_Work required_: Write out the listing beneath this instruction in its entirety, exactly as it reads.

_Collected material_:
-=-=-=-=-
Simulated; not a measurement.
{"material": "R32 Ni₃S₂(21-31) on Cmc2₁ Si₂N₂O(110)", "family": "metals on semiconductors and insulators", "design": {"substrate": "Si2N2O", "film": "Ni3S2", "fit": 1}, "method": "One abrupt interface between two stoichiometric slabs in vacuum, at 0 K, with the film strained to the substrate. Indices are on the axes of each space group's standard setting. Each crystal was relaxed beforehand in r²SCAN+rVV10 in VASP. The learned potential PET-MAD ranked its faces and endings, and with D3 chose the arrangement, and but for magnetic metals and some other magnets set the film's thinning and inner displacements and each slab's far face, which DFT holds as they are. r²SCAN+rVV10 in our DFT code (PAW, 480 eV, dipole correction) relaxed up to 6 Å on each side of the interface, and the same atoms of each slab alone, for up to three pairs of endings. The values are those of the pair with the highest work of separation less the cost of its two cuts, which is the potential's less what the bare slabs gain in DFT. Band edges are those of the unstrained bulk crystals in HSE06, plus any spin–orbit shift from r²SCAN in VASP, lined up by the atoms' potentials in each slab's middle, and followed to the interface along any field there.", "check_against_measurements": {"summary": "The barriers were compared with published measurements on 249 pairs, whatever face was measured and with a pair's two barriers related by its measured gap, and were 0.45 eV off for electrons and 0.53 for holes (root mean square), with the largest misses on wide gaps. Their differences between two substrates under one metal beat predicting none, though for electrons only narrowly without the gaps of over 5 eV, but those between two metals on one substrate didn't: they were 0.44 eV off against 0.38, though 70% of those measured at 0.2 eV or more had the right sign. The works were compared with those of 62 pairs, mostly from liquid drops on ceramics or glass and then raised by 28% (the median by which the solid metals' calculated surface energies exceed their liquids' measured surface tensions), and were 0.76 J/m² too high on average, most of all on nitrides, SiC and diamond, and their differences were worse than predicting none (1.04 against 0.54 J/m²). The dipole is unchecked. Where two metals' barriers were calculated to differ by 0.65 eV or more, the measured difference was typically a third of that, so a ranking of metals is the calculation's, and may not hold in real contacts. The 25 electron barriers that were calculated at 0.6 eV or less, with 1.5 eV or more for holes, were 0.5 eV too low on average. About a fifth of the library was added after this comparison: most of its magnets, ordered alloys and semimetals, every 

28.286266], [2.762, 2.760824, 36.21405], [2.762, 2.760152, 44.141834], [2.761705, -0.000336, 26.30432], [2.761705, -0.001008, 34.232104], [2.761705, -0.00168, 42.159888], [0.000295, 2.761664, 26.30432], [0.000295, 2.760992, 34.232104], [0.000295, 2.76032, 42.159888], [2.762295, 0.0, 22.340428], [2.762295, -0.000672, 30.268212], [2.762295, -0.001344, 38.195996], [2.762295, -0.002016, 46.12378], [5.523705, 2.761328, 30.268212], [5.523705, 2.760656, 38.195996], [5.523705, 2.759984, 46.12378]]}, "structure_after_relaxing_A": {"symbols": ["O", "O", "O", "O", "O", "O", "O", "O", "O", "O", "O", "O", "O", "O", "O", "O", "O", "O", "O", "O", "O", "O", "O", "O", "O", "O", "O", "O", "O", "O", "O", "O", "O", "Ti", "Ti", "Ti", "Ti", "Ti", "Ti", "Ti", "Ti", "Ti", "Ti", "Ti", "Ba", "Ba", "Ba", "Ba", "Ba", "Ba", "Ba", "Ba", "Ba", "Ba", "Ba", "O", "O", "O", "O", "O", "O", "O", "O", "O", "O", "O", "O", "O", "O", "O", "O", "O", "O", "O", "O", "O", "O", "O", "O", "O", "O", "O", "O", "O", "O", "O", "O", "O", "O", "O", "O", "O", "O", "O", "Ti", "Ti", "Ti", "Ti", "Ti", "Ti", "Ti", "Ti", "Ti", "Ti", "Ti", "Ti", "Ti", "Pb", "Pb", "Pb", "Pb", "Pb", "Pb", "Pb", "Pb", "Pb", "Pb", "Pb", "Pb", "Pb"], "cell": [[5.524, 0.0, 0.0], [0.0, 5.524, 0.0], [0.0, -0.002184, 48.105726]], "positions": [[1.391735, 1.324175, 0.013518], [1.380992, 1.381013, 8.123798], [1.35721, 1.379628, 16.24442], [4.142992, 1.380987, 8.123787], [4.119602, 1.383527, 16.243641], [1.374726, 4.087023, 0.014871], [1.381008, 4.143013, 8.123798], [1.357033, 4.145302, 16.244316], [4.143008, 4.142987, 8.123787], [4.119781, 4.141394, 16.243671], [0.000409, -0.004062, 2.045793], [5e-06, 1.4e-05, 10.15474], [-0.0101, -0.000758, 18.269886], [2.762739, 2.758027, 2.045647], [2.761995, 2.762014, 10.15474], [2.752465, 2.761335, 18.270756], [1.38411, 1.393622, 4.070042], [1.380992, 1.381013, 12.185683], [1.339272, 1.378606, 20.294117], [4.144157, 1.393287, 4.070376], [4.142992, 1.380987, 12.185693], [4.096685, 1.376108, 20.304876], [1.38211, 4.155262, 4.070326], [1.381008, 4.143013, 12.185683], [1.339145, 4.143091, 20.294045], [4.146029, 4.155609, 4.070146], [4.143008, 4.142987, 12.185693], [4.096441, 4.144879, 20.305166], [5.524377, 0.00176, 6.098791], [5.523995, -1.4e-05, 14.216636], [2.762304, 2.763754, 6.098723], [2.762005, 2.761986, 14.216636], [2.75385, 2.760364, 22.305215], [-0.002078, 0.080897, 0.012383], [0.0, 0.0, 8.123792], [0.036269, -0.001695, 16.242703], [2.762, 2.762, 8.123792], [2.797868, 2.760309, 16.24453], [-0.003018, -0.018486, 4.068947], [0.0, 0.0, 12.185688], [0.078504, -0.000913, 20.295065], [2.758899, 2.743528, 4.069124],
-=-=-=-=-
_Response to the exercise_:
Simulated; not a measurement.
{"material": "R32 Ni₃S₂(21-31) on Cmc2₁ Si₂N₂O(110)", "family": "metals on semiconductors and insulators", "design": {"substrate": "Si2N2O", "film": "Ni3S2", "fit": 1}, "method": "One abrupt interface between two stoichiometric slabs in vacuum, at 0 K, with the film strained to the substrate. Indices are on the axes of each space group's standard setting. Each crystal was relaxed beforehand in r²SCAN+rVV10 in VASP. The learned potential PET-MAD ranked its faces and endings, and with D3 chose the arrangement, and but for magnetic metals and some other magnets set the film's thinning and inner displacements and each slab's far face, which DFT holds as they are. r²SCAN+rVV10 in our DFT code (PAW, 480 eV, dipole correction) relaxed up to 6 Å on each side of the interface, and the same atoms of each slab alone, for up to three pairs of endings. The values are those of the pair with the highest work of separation less the cost of its two cuts, which is the potential's less what the bare slabs gain in DFT. Band edges are those of the unstrained bulk crystals in HSE06, plus any spin–orbit shift from r²SCAN in VASP, lined up by the atoms' potentials in each slab's middle, and followed to the interface along any field there.", "check_against_measurements": {"summary": "The barriers were compared with published measurements on 249 pairs, whatever face was measured and with a pair's two barriers related by its measured gap, and were 0.45 eV off for electrons and 0.53 for holes (root mean square), with the largest misses on wide gaps. Their differences between two substrates under one metal beat predicting none, though for electrons only narrowly without the gaps of over 5 eV, but those between two metals on one substrate didn't: they were 0.44 eV off against 0.38, though 70% of those measured at 0.2 eV or more had the right sign. The works were compared with those of 62 pairs, mostly from liquid drops on ceramics or glass and then raised by 28% (the median by which the solid metals' calculated surface energies exceed their liquids' measured surface tensions), and were 0.76 J/m² too high on average, most of all on nitrides, SiC and diamond, and their differences were worse than predicting none (1.04 against 0.54 J/m²). The dipole is unchecked. Where two metals' barriers were calculated to differ by 0.65 eV or more, the measured difference was typically a third of that, so a ranking of metals is the calculation's, and may not hold in real contacts. The 25 electron barriers that were calculated at 0.6 eV or less, with 1.5 eV or more for holes, were 0.5 eV too low on average. About a fifth of the library was added after this comparison: most of its magnets, ordered alloys and semimetals, every 

28.286266], [2.762, 2.760824, 36.21405], [2.762, 2.760152, 44.141834], [2.761705, -0.000336, 26.30432], [2.761705, -0.001008, 34.232104], [2.761705, -0.00168, 42.159888], [0.000295, 2.761664, 26.30432], [0.000295, 2.760992, 34.232104], [0.000295, 2.76032, 42.159888], [2.762295, 0.0, 22.340428], [2.762295, -0.000672, 30.268212], [2.762295, -0.001344, 38.195996], [2.762295, -0.002016, 46.12378], [5.523705, 2.761328, 30.268212], [5.523705, 2.760656, 38.195996], [5.523705, 2.759984, 46.12378]]}, "structure_after_relaxing_A": {"symbols": ["O", "O", "O", "O", "O", "O", "O", "O", "O", "O", "O", "O", "O", "O", "O", "O", "O", "O", "O", "O", "O", "O", "O", "O", "O", "O", "O", "O", "O", "O", "O", "O", "O", "Ti", "Ti", "Ti", "Ti", "Ti", "Ti", "Ti", "Ti", "Ti", "Ti", "Ti", "Ba", "Ba", "Ba", "Ba", "Ba", "Ba", "Ba", "Ba", "Ba", "Ba", "Ba", "O", "O", "O", "O", "O", "O", "O", "O", "O", "O", "O", "O", "O", "O", "O", "O", "O", "O", "O", "O", "O", "O", "O", "O", "O", "O", "O", "O", "O", "O", "O", "O", "O", "O", "O", "O", "O", "O", "O", "Ti", "Ti", "Ti", "Ti", "Ti", "Ti", "Ti", "Ti", "Ti", "Ti", "Ti", "Ti", "Ti", "Pb", "Pb", "Pb", "Pb", "Pb", "Pb", "Pb", "Pb", "Pb", "Pb", "Pb", "Pb", "Pb"], "cell": [[5.524, 0.0, 0.0], [0.0, 5.524, 0.0], [0.0, -0.002184, 48.105726]], "positions": [[1.391735, 1.324175, 0.013518], [1.380992, 1.381013, 8.123798], [1.35721, 1.379628, 16.24442], [4.142992, 1.380987, 8.123787], [4.119602, 1.383527, 16.243641], [1.374726, 4.087023, 0.014871], [1.381008, 4.143013, 8.123798], [1.357033, 4.145302, 16.244316], [4.143008, 4.142987, 8.123787], [4.119781, 4.141394, 16.243671], [0.000409, -0.004062, 2.045793], [5e-06, 1.4e-05, 10.15474], [-0.0101, -0.000758, 18.269886], [2.762739, 2.758027, 2.045647], [2.761995, 2.762014, 10.15474], [2.752465, 2.761335, 18.270756], [1.38411, 1.393622, 4.070042], [1.380992, 1.381013, 12.185683], [1.339272, 1.378606, 20.294117], [4.144157, 1.393287, 4.070376], [4.142992, 1.380987, 12.185693], [4.096685, 1.376108, 20.304876], [1.38211, 4.155262, 4.070326], [1.381008, 4.143013, 12.185683], [1.339145, 4.143091, 20.294045], [4.146029, 4.155609, 4.070146], [4.143008, 4.142987, 12.185693], [4.096441, 4.144879, 20.305166], [5.524377, 0.00176, 6.098791], [5.523995, -1.4e-05, 14.216636], [2.762304, 2.763754, 6.098723], [2.762005, 2.761986, 14.216636], [2.75385, 2.760364, 22.305215], [-0.002078, 0.080897, 0.012383], [0.0, 0.0, 8.123792], [0.036269, -0.001695, 16.242703], [2.762, 2.762, 8.123792], [2.797868, 2.760309, 16.24453], [-0.003018, -0.018486, 4.068947], [0.0, 0.0, 12.185688], [0.078504, -0.000913, 20.295065], [2.758899, 2.743528, 4.069124],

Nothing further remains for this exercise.